Task to carry out:
Go through the data and count the lines holding the string "vacancy". Write only the number.

Source data:
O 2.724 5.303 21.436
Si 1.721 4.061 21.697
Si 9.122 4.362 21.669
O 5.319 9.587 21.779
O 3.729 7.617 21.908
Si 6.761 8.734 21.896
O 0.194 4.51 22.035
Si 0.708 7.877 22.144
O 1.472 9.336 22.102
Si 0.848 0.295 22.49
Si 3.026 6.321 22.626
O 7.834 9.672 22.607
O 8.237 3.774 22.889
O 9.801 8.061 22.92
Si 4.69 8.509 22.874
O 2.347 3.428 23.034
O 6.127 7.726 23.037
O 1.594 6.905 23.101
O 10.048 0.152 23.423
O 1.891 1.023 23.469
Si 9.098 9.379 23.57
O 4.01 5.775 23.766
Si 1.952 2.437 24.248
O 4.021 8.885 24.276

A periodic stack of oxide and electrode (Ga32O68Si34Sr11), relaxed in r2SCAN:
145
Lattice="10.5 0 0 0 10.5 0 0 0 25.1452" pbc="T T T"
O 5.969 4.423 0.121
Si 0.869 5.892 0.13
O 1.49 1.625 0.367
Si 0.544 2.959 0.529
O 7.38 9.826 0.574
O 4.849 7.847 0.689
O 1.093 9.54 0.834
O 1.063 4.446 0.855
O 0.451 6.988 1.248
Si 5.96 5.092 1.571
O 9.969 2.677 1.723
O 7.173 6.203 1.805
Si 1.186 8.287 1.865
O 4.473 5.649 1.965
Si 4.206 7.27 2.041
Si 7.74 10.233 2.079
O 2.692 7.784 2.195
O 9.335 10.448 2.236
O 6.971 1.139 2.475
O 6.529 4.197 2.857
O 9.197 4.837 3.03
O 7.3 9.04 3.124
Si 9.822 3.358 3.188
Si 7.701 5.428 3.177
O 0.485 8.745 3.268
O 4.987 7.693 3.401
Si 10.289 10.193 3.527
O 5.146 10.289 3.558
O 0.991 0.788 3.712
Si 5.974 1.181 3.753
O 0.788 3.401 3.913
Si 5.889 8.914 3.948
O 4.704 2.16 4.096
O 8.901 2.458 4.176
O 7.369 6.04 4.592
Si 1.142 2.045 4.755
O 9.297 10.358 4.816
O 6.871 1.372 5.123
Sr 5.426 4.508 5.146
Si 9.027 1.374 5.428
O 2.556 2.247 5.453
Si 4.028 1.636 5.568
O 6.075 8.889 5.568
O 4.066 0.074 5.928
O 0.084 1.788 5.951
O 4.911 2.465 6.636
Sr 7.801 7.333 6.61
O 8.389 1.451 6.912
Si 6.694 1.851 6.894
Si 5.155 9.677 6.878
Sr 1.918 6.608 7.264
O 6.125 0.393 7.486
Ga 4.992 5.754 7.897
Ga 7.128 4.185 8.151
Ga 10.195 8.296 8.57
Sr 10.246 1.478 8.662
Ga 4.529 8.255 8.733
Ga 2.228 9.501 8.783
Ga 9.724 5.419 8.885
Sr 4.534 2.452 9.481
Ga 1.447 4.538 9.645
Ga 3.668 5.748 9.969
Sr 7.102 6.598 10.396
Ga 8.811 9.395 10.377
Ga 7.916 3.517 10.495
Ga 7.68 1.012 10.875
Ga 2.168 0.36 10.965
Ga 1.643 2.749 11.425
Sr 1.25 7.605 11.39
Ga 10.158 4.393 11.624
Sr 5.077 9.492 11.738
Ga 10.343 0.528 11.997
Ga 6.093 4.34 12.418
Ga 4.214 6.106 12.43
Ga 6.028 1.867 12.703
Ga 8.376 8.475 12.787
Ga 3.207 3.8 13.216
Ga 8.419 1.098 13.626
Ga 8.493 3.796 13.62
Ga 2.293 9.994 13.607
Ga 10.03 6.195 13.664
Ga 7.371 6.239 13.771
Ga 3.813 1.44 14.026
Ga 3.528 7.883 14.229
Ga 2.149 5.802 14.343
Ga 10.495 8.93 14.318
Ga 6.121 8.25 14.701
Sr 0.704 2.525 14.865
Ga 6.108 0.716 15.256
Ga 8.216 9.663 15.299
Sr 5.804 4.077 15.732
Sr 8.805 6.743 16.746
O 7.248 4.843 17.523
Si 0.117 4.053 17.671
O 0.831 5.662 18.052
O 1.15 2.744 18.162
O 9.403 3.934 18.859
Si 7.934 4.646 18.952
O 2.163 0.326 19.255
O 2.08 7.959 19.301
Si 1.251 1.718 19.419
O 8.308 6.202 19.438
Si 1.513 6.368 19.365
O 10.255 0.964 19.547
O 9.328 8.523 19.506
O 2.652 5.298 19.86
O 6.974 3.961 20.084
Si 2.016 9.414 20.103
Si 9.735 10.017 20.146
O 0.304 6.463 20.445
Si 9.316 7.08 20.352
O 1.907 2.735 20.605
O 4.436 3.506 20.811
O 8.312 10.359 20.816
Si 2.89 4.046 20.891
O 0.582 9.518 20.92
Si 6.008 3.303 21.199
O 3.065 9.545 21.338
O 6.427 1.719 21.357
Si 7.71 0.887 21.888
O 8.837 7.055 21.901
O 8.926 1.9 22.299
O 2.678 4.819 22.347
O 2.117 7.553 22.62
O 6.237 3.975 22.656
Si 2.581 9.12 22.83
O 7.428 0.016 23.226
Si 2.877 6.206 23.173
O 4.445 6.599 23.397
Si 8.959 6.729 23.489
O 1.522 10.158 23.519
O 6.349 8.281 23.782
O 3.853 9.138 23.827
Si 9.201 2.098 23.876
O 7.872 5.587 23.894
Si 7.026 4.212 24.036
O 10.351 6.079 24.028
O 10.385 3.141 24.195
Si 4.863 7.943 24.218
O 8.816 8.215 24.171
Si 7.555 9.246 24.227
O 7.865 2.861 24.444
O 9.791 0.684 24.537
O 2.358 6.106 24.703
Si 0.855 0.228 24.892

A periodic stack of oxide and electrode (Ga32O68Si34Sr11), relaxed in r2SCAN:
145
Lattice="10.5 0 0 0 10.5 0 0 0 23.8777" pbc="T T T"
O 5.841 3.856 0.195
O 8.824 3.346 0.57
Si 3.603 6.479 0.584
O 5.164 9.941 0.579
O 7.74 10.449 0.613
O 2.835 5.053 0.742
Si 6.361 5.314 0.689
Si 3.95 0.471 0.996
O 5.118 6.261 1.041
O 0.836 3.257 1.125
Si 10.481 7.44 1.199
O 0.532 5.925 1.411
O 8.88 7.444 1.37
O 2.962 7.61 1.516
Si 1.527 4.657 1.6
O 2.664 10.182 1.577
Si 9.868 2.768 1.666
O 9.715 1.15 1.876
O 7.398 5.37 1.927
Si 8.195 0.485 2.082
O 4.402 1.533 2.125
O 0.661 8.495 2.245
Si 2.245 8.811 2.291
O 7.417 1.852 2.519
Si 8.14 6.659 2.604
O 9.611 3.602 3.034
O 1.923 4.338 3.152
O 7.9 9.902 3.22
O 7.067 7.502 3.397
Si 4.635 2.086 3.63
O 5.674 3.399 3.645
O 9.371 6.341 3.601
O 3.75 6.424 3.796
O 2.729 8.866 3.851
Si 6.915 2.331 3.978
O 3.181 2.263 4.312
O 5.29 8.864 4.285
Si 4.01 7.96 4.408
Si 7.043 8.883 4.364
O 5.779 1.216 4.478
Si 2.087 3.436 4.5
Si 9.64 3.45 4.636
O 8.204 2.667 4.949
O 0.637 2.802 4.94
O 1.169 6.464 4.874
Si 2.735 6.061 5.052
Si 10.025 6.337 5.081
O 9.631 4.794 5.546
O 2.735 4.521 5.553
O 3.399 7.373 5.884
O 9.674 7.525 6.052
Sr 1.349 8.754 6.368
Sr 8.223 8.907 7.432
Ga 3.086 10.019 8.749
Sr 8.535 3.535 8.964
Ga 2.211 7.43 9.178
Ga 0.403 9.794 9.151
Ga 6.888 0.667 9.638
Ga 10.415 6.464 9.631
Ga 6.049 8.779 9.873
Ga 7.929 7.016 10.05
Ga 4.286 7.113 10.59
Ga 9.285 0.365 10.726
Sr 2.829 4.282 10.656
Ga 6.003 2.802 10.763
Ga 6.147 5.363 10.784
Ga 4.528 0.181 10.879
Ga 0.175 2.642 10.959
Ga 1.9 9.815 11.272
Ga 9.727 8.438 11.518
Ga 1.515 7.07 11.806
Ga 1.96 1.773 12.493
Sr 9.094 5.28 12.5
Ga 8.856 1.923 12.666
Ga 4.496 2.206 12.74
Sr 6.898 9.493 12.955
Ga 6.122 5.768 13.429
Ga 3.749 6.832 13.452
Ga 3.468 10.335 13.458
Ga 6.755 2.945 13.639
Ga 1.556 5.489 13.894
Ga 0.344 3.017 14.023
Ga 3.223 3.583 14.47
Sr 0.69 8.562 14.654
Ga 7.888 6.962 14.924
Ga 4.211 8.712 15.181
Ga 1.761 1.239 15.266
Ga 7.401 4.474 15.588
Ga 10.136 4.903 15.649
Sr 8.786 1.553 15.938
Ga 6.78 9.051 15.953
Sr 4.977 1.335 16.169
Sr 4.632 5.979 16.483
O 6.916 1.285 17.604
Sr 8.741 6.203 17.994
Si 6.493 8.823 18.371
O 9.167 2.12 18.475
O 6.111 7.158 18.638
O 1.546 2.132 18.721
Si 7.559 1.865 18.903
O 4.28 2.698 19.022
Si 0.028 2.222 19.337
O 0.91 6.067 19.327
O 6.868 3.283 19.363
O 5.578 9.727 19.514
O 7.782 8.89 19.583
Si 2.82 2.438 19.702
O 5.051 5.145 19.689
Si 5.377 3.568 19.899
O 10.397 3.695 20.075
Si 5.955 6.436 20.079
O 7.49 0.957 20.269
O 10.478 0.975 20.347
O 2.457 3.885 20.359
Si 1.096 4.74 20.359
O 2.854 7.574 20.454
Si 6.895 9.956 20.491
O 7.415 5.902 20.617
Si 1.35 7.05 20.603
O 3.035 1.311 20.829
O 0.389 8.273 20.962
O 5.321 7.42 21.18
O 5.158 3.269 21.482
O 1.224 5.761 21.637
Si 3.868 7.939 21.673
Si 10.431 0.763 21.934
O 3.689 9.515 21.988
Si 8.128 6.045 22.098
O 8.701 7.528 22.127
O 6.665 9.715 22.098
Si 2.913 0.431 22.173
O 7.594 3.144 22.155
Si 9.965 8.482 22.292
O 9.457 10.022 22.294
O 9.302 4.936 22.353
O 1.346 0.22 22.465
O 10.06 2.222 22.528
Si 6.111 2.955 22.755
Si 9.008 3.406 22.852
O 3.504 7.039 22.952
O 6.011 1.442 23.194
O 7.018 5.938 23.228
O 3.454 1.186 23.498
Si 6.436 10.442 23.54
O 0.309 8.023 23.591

--

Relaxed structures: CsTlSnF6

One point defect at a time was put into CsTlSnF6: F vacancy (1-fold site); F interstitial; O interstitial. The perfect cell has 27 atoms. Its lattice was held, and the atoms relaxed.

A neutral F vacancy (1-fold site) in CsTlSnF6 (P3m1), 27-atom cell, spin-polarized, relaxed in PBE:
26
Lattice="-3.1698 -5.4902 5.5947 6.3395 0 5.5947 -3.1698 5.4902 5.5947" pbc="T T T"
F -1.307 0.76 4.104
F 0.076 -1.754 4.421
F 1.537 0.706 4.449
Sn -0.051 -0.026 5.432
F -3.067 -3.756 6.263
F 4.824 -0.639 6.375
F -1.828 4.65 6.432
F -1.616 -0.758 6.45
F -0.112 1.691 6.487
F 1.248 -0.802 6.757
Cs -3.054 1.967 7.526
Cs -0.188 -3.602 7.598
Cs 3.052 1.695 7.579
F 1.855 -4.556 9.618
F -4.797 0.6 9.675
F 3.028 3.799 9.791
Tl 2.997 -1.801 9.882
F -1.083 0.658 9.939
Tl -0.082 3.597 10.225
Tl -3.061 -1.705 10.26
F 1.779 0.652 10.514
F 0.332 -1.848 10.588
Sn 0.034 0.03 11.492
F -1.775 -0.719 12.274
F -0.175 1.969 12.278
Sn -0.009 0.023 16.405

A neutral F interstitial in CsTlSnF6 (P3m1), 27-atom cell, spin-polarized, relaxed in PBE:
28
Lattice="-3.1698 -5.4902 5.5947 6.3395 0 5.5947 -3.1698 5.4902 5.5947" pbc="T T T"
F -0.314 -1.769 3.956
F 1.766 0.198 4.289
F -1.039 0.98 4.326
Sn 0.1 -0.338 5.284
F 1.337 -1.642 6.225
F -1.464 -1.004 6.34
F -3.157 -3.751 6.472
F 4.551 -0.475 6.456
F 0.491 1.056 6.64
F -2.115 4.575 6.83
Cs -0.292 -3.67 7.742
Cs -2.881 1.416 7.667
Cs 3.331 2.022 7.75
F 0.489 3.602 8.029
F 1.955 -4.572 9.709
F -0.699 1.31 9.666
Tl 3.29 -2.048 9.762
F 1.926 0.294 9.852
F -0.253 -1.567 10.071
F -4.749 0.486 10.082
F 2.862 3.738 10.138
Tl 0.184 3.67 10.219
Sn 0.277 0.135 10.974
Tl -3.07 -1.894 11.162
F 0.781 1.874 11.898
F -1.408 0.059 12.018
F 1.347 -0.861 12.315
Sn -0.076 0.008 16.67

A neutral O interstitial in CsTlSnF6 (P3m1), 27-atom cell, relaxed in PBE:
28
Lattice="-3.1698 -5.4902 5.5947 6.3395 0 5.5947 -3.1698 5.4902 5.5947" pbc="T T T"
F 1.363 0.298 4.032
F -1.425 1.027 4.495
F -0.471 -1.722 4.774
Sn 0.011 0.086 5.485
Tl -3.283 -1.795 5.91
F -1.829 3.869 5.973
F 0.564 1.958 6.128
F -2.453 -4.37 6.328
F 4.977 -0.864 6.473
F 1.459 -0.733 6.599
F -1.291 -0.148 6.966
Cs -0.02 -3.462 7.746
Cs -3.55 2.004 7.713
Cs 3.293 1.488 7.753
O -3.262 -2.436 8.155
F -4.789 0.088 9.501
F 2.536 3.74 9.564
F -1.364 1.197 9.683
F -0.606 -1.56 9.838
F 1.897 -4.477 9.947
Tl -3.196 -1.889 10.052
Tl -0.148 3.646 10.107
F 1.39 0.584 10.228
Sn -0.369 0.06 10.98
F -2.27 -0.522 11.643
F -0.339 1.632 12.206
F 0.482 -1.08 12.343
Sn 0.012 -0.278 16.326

Answer for the task:
2